BY EXECUTIVE DIRECTOR, LARRY MCCRARY

Receiving new workers on the mission field (whether they be short-, mid-, or long-term) is one of the responsibilities of the long-term missionary. In this series Upstream’s Executive Director, Larry McCrary, will be expounding on what it would look like for missionaries to receive such workers well. You can read the entire series here.

The Week After 

The week after the short-term team returns to their sending church is often when you, the long-term missionary, just want to crash on the couch or go on vacation. In my early years as a missionary, I remember celebrating the moment when the team went through the security gate at the airport. Don’t get me wrong—we were glad they came. We were grateful they served with us for a week. But we genuinely breathed a sigh of relief when they became the responsibility of the airlines. :)

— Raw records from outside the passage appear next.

lutetium tin oxide Lu$_{2}$SnO$_{5}$ [Cmcm] | r2SCAN+rVV10 | ρ: 7.77 g cm⁻³ | formation energy with respect to competing phases: 73 meV atom⁻¹ | E$_{coh}$ per atom: 6.49 eV atom⁻¹
holmium beryllium sulfide Ho$_{5}$BeS$_{4}$ [I4/m] | DFT (r2SCAN) | ρ: 7.64 g cm⁻³ | electronic density of states at the Fermi level N(E$_{F}$): 0.29 per eV per atom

PdNiCu₂ [R-3m, No. 166]; PBEsol+SOC; density of states within about 0.2 eV of the Fermi level 0.726 states/eV per atom; largest spin moment on one atom 0.053 μB; largest orbital moment on one atom, in size 0.006 μB
HfNi₂As₂ [P-3m1, No. 164], (11-20)-oriented surface, 5.9 Å slab; DFT-r2SCAN; density of states within about 0.2 eV of the Fermi level 0.604 states/eV per atom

r2SCAN run on intermetallic LuNiAl [P-62m] finished: ΔE_f = -0.63 eV/atom
r2SCAN+rVV10 run on Cs₂SnGeI₆ [I4/m] finished: magnetization M = 0.00 μB per atom
r2SCAN+rVV10 run on Bi2SiO4Cl2 [C2/c] finished: ΔE_f = -1.86 eV/atom
HSE06 run on SrBiO₂Cl [Cmcm] finished: calculated electronic band gap = 4.53 eV [measured: band gap 3.5 eV (powder)]
r2SCAN run on CsCuHfTe₂Se [Cmcm] finished: modulus of rigidity = 19 GPa, modulus of elasticity in tension = 47 GPa
PBEsol+U+V (U and V by linear response) run on BeFeF₄ (beryllium iron fluoride) [Cmcm] finished: PBEsol+U+V max. site moment = 3.38 Bohr magnetons
r2SCAN run on Ca₃Al₄B₁₂ (calcium aluminum boride) [I4/mmm] finished: mass per unit volume = 2.45 g/cc, decomposition energy (negative if stable) = 16 meV/atom, E_coh = 5.39 eV/atom, total density of states (TDOS) at E_F = 0.10 per eV per atom
r2SCAN+U+rVV10 run on Mn₁₂F₂₃ (manganese fluoride) [Imm2] finished: FM stabilisation energy against the most favourable competing order = -13 meV per magnetic atom
PBEsol run on La₃Au₃Sb₄ (lanthanum gold antimonide) [I-43d], compare: elements finished: PBEsol equilibrium volume = 25.57 Å3/atom, formation energy calculated with the PBEsol functional = -0.987 eV/atom
PBE run on Li₂CaHfF₈ (lithium calcium hafnium fluoride) [I-4] finished: modulus of rigidity = 31 GPa, modulus of elasticity in tension = 82 GPa
PBEsol run on intermetallic NbFe₄Al₅ [C2/m] finished: mass per unit volume = 5.97 g/cc, total density of states (TDOS) at E_F = 0.13 per eV per atom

All joking aside, there is a TON of effort that goes into preparing to receive a short-term team. There are many logistical details to be taken care of. The week of the team’s presence is nothing short of exhausting, so gearing down a bit is not a bad thing. It is necessary.

I found that there were two important elements for missionaries once the team left.  First, we did actually celebrate. All of us who helped make it happen usually went to a local restaurant for a celebratory breakfast. We brought our entire families because, normally, even they had pitched in. I wanted our long-term team to know I appreciated their hard work and sacrifice. We typically avoided any of the week’s disappointments in order to simply and fully celebrate. We would debrief that side of things soon enough.

The second thing I learned to do (mostly because I did not start out doing a good job of it) was to plan for the follow-through. To be honest, I never thought of it beforehand because getting through the week was enough work in itself! Yet if the short-term trip was to have long-term impact, it was critical to have a plan for the weeks and months that followed. 

The Sending Church Follow-Through

Here are a few practical things to consider as you seek to be faithful following the short-term team:

  • Write a thank you note to the people who helped.

  • If you used public space or a rented space, give a small thank you gift to the person who gave the permissions to use the space. This will go a long way for the next team.

  • Stop by to personally thank some of the restaurants, cafes, gift shops, etc. that you most likely overwhelmed suddenly with a group of Americans.

  • Pack up any materials up and store them properly for the next team.

  • Debrief with your team.

  • Write out ways to improve and/or prepare more effectively for the next team.

  • Touch base with the short-term team leader and missions pastor from the sending church about the trip. Debrief with them to find out what they learned, and share with them about how you benefitted. If the relationship is healthy, also consider being honest with them about what wasn’t beneficial.

The Mission Field Follow-Through

In regard to the evangelism and discipleship that took place during the trip, perhaps the week afterward is the best time to follow up with contacts that were made. Immediately reconnect with anyone who made a commitment to follow Jesus and get the process of discipleship started. It was tempting, instead, to head off for vacation to get rest. But I found that if I waited several weeks afterwards, it was no longer fresh on anyone’s mind. It was important to the ministry to strategically leverage the week afterward for follow-through, then get rest.

Because I like to create spreadsheets, I would create a followup page within the same spreadsheet for the team’s logistics, communication, training, and projects. Almost daily during the trip, I would update that list so I could remember the week after what I needed to do in terms of follow up.

Every missionary has their own style and way of doing things. I don’t want to get caught up in prescribing a certain method. My point is simply this: if you put some intentional thought into the follow-through, then it will help you tremendously in the long run. You may even find yourself enjoying short-term teams far more!